Shareholder agreements are an invaluable tool for protecting your business

“Business plans and budgets tend to exclude provision for legal documentation such as a shareholders’ agreement or joint venture agreement,” says Sonel Martin, a company and commercial law specialist with law firm Furley Page.

“It’s not until something goes horribly wrong or a party wishes to exit that thought is given to the legal and practical implications of the business relationship.
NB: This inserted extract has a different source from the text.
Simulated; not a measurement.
{"film": "amorphous In–Ga–Zn oxide (In:Ga:Zn = 2:3:1)", "defect": "an oxygen vacancy", "method": "Plane-wave PAW DFT in VASP 6.6.1, with the potentials In_d, Ga_d_GW, Zn, O and H, at 450 eV, in a periodic amorphous cell of about 72 metal atoms, made self-consistent at the one k-point (¼, ¼, ¼). Each run begins with a rough one in PBEsol, which in a charged cell gives a BRMIX warning, as it starts from neutral atoms. Every run is a single point at a structure that r²SCAN relaxed in our DFT code, in a cell that a learned potential had quenched. A defect's structure is a minimum from a search about one site. It needn't be the lowest there, nor its charge the stable one. The cell has one defect for about 100 O, and a uniform background cancels any charge. Its O are matched to the perfect film's by the least movement, which also names any vacant site, and a distance from the defect is from the nearest of that site and its H. r²SCAN and LAK are meta-GGAs, and HSE06 is a screened hybrid. A shift is a core electron's binding energy, as XPS sees it, less its element's mean in the perfect cell. An initial-state shift has no hole, and is that of the depth of r²SCAN's 1s level, for the metals too. A shift with the hole comes from the cost in total energy of taking an electron from one atom's O 1s, In 3d, Ga 2p or Zn 2p shell and out of the cell, while the valence electrons relax, without spin, and the atoms and the other core electrons are held. That cost less the 1s level's depth is set against its mean over eight O, or two atoms of that metal, drawn at random from the perfect cell, and the difference is added to the initial-state shift. A defect's cell is aligned with the perfect one on the levels of the half of the atoms that lie furthest from the defect. The atoms described are any hydroxyl's O, the nearest metal to any H on metal and, where electrons are trapped, the nearby metal or pair of metals whose spheres gain most s electrons in r²SCAN. Beside an H, those must also match the metals that hold the electrons in our DFT code. In a few per cent of traps, the second metal so chosen holds little of them. If that leaves no O or no metal, the most changed one is added, which is that within 4 Å whose 1s level the defect moves most, up or down. In, Ga and Zn count as bonded to O within 2.65, 2.35 and 2.5 Å, and to H within 2.45, 2.2 and 2.25, and H to O within 1.3.", "film's_making": "The film is modelled by 8 cubic, periodic and stoichiometric cells of 174 atoms, with no surface and no hydrogen of their own. A learned potential cooled each from a melt, at 10 K/ps from 1,900 to 700 K, at no pressure. r²SCAN relaxed the cells to zero pressure, though a cube keeps a shear stress of about 1 GPa, and aged them: it put a vacancy (neutral, and +2) or a proton at each O, or a hydride beside each metal atom, relaxed, undid that and relaxed again, and kept any form that was over 0.04 eV lower with no O–O or metal–metal bond. A wider search can still find lower ones. A sputtered or ALD film isn't made so, and its structure may differ.", "known_errors": "An initial-state shift can have the wrong sign beside a defect: in our first 450 or so defects, r²SCAN's hole added 0.4 to 1.0 eV at a hydroxyl, and took 0.3 to 1.0 eV from a metal with trapped electrons, 0.2 ± 0.1 from a hydride's metal and 0.1 ± 0.2 from an O beside a vacancy. Beside a charged defect that was alone, with no free carriers, the shifts would be roughly 0.2 eV higher for each positive charge and lower for each negative one, which can be 100% of them, and that isn't added. The few drawn atoms leave the zero of the shifts with a hole unsure by about 0.04 eV, or 8% of a shift of 0.5 eV. In five defects' cells, a cutoff of 600 eV or four k-points moved r²SCAN's shifts by at most 0.01 eV, or 2% of their mean size. Between gases, such shifts were within about 5% of those of PySCF with all electrons, though each metal had only two or three gases. No larger cell was tried, and no second code has repeated a film.", "lab_check": "Against hydroxyls' measured O 1s shifts in eight crystalline hydroxides and oxyhydroxides, r²SCAN's were 13% (0.15 eV) off on average, mostly too small, which passes our bar of 25%. LAK's were 11% off, and HSE06's 12%. In amorphous InGaZnO₄, ZnGa₂O₄ and ZnAl₂O₄, seven separations of O 1s from a metal's line, less the same in that metal's own oxide, were 78% (0.19 eV) off in r²SCAN, which misses that bar, though the sources themselves scatter by about 0.3 eV. The shifts of metal–metal bonds in GaSe and InSe had the right sign and were 33% too small, but are too few for a test. No shift at a vacancy or a hydride was checked.", "series": "XPS shifts: oxygen vacancies in amorphous In–Ga–Zn oxide (In:Ga:Zn = 2:3:1)", "cell": {"name": "cell 2, site 158", "atoms_with_no_defect": "In24 Ga36 Zn12 O102", "side_Å": 12.98, "film's_density_g/cm³": 5.81}, "charge": "+2", "metals_about_the_vacant_site_in_the_perfect_film": "InGa2", "atoms_within_4_Å_of_the_defect_or_described_below,_by_their_numbers_in_this_cell,_xyz_in_Å": "the vacant site: 0.00 0.00 0.00; O 78: -1.80 0.34 -1.07; In 1: -0.03 0.75 -2.04; Ga 25: 1.41 -1.65 -0.54; O 154: 1.14 1.89 -0.50; Ga 35: 0.45 1.81 1.28; O 140: 0.53 0.31 2.34; O 100: 0.83 -2.32 1.13; O 146: -0.11 -2.39 -1.44; O 160: 1.53 -0.72 -2.23; O 156: 2.78 -0.47 0.30; O 131: -1.19 2.48 1.54; In 8: 2.22 -0.87 2.42; Zn 64: 3.14 1.36 -0.35; In 23: -3.45 -1.08 -0.64; Ga 43: -2.89 1.86 -1.35; In 19: -0.79 -2.78 2.37; O 127: -0.64 -0.50 -3.73; O 171: 1.85 2.59 2.24; Ga 30: 0.26 -2.14 -3.25; O 126: -1.98 -1.32 3.15; O 72: 0.63 2.36 -3.12", "atoms": [{"line": "O 1s of atom 154", "is": "the most changed O within 4 Å", "neighbours_(and_how_many_O_each_metal_has)": "Ga at 1.91 Å (4 O), Zn at 2.08 Å (4 O), In at 2.25 Å (5 O), In at 2.31 Å (5 O)", "from_the_defect_Å": 2.26, "in_the_perfect_film": "Ga at 1.96 Å (5 O), Zn at 1.98 Å (4 O), In at 2.07 Å (5 O), In at 2.48 Å (6 O)", "moved_from_there_Å": 0.34, "initial-state_shift_in_r²SCAN_eV": 0.73, "of_which_the_change_from_the_perfect_film_eV": 1.07, "shift_with_the_hole_eV": {"r²SCAN": 0.51, "LAK": 0.51, "HSE06": 0.53}}, {"line": "Ga 2p of atom 25", "is": "the most changed metal within 4 Å", "neighbours": "O at 1.87, 1.89, 1.91, 1.93 and 2.00 Å; nearest metal Ga at 2.84 Å", "from_the_defect_Å": 2.24, "in_the_perfect_film": "O at 1.90, 1.92, 1.96, 2.00, 2.01 and 2.12 Å; nearest metal Ga at 2.94 Å", "moved_from_there_Å": 0.35, "initial-state_shift_in_r²SCAN_eV": 0.47, "of_which_the_change_from_the_perfect_film_eV": 0.71, "shift_with_the_hole_eV": {"r²SCAN": 0.49, "LAK": 0.49, "HSE06": 0.49}}], "other_atoms_within_4_Å": {"columns": "the atom (and its neighbours), its distance from the defect in Å, its initial-state shift in r²SCAN, and the change in that from the perfect film, in eV", "rows": ["O 78 (In2Ga) 2.12 0.31 0.48", "In 1 (5 O, was 6 O) 2.18 0.40 0.47", "Ga 35 (4 O, was 5 O) 2.26 -0.18 0.33", "O 140 (In2Ga, was In2Ga2) 2.42 -0.35 -0.25", "O 100 (In2Ga2) 2.71 0.20 0.18", "O 146 (Ga3) 2.79 0.32 0.47", "O 160 (In2Ga2) 2.80 0.78 0.58", "O 156 (InGaZn2) 2.84 0.49 0.34", "O 131 (Ga2Zn) 3.15 -0.54 0.02", "In 8 (6 O) 3.40 0.04 -0.12", "Zn 64 (4 O) 3.44 0.28 0.43", "In 23 (5 O) 3.67 0.63 0.18", "Ga 43 (4 O) 3.69 0.19 0.21", "In 19 (5 O) 3.74 0.05 -0.02", "O 127 (InGa2, was InGa2Zn) 3.82 0.38 0.19", "O 171 (Ga3) 3.90 -0.04 0.80", "Ga 30 (5 O) 3.90 0.62 0.25", "O 126 (In3) 3.95 -0.27 -0.12", "O 72 (In2Ga) 3.96 0.20 0.34"]}, "initial-state_shifts_in_r²SCAN_of_the_cell's_101_O": {"mean_change_from_the_perfect_film_of_the_12_within_4_Å_eV": 0.34, "greatest_eV": {"here": 0.96, "at_the_same_sites_in_the_perfect_film": 1.0}, "number_over_+0.8_eV": {"here": 1, "at_the_same_sites_in_the_perfect_film": 1}}, "rough_addition_to_the_shifts_beside_the_defect_if_it_were_alone,_with_no_background_or_free_carriers,_as_a_point_charge_in_the_film's_calculated_static_permittivity_eV": 0.4, "mean_seconds_for_one_hole_on_16_vCPUs,_with_the_last_two_starting_from_r²SCAN's_orbitals": {"the start in PBEsol": 353, "r²SCAN": 558, "LAK": 669, "HSE06": 4006}, "run_times": ["r²SCAN ground state, with core levels and field gradients, in VASP, 2 runs (173 to 174 atoms): 697 to 832 s each on 16 vCPUs (AMD EPYC).", "single points with a core hole in r²SCAN, then LAK, then HSE06, in VASP, 2 runs (173 atoms): 5,496 to 5,681 s each on 16 vCPUs (AMD EPYC).", "LAK ground state, with core levels and field gradients, in VASP (173 atoms): 1,083 s on 16 vCPUs (AMD EPYC).", "HSE06 ground state, with core levels and field gradients, in VASP (173 atoms): 3,892 s on 16 vCPUs (Intel Xeon)."]}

That’s why it’s worth investing in a professionally drafted shareholders’ agreement when setting up a company with fellow business partners or entering into a joint venture,” adds Sonel.

“It will give all parties concerned direction, clarity and certainty as to the nature, extent and consequences of their relationship and will pave the way should any disputes or deadlocks occur, or should the parties wish to part ways or terminate the joint venture.”

A shareholders’ agreement can also provide for and deal with other important issues, including:

  • board constitution and control of the management of the business;
  • contributions of each party and how those contributions may be applied;
  • agreeing and amending a business plan;
  • terms on which shares can be transferred;
  • distribution policy;
  • reserved matters to protect any minority shareholders;
  • confidentiality and restrictive covenants;
  • ownership in intellectual property rights.

Although these matters could potentially be included in the company’s articles of association, most of them will not be included by default on the incorporation of a company and the parties would need to have the articles amended to include them.

In addition, the articles of association is a public document and any provisions included will be subject to company law, limiting the scope of bespoke provisions.

“In contrast, a shareholders’ agreement is a totally private document, and enforceable only between the parties, which means you have the flexibility to tailor the provisions according to personal requirements and circumstances,” says Sonel.

Depending on the parties’ exit strategies, it is also worth considering putting relevant insurances in place, coupled with cross-options, to ensure value for a leaving party.

Sonel adds: “Our experience is that, in the long run, the potential cost of unravelling an undocumented arrangement may far exceed the cost of drafting a shareholders’ agreement at the outset, even in the case of an initially small business operation.”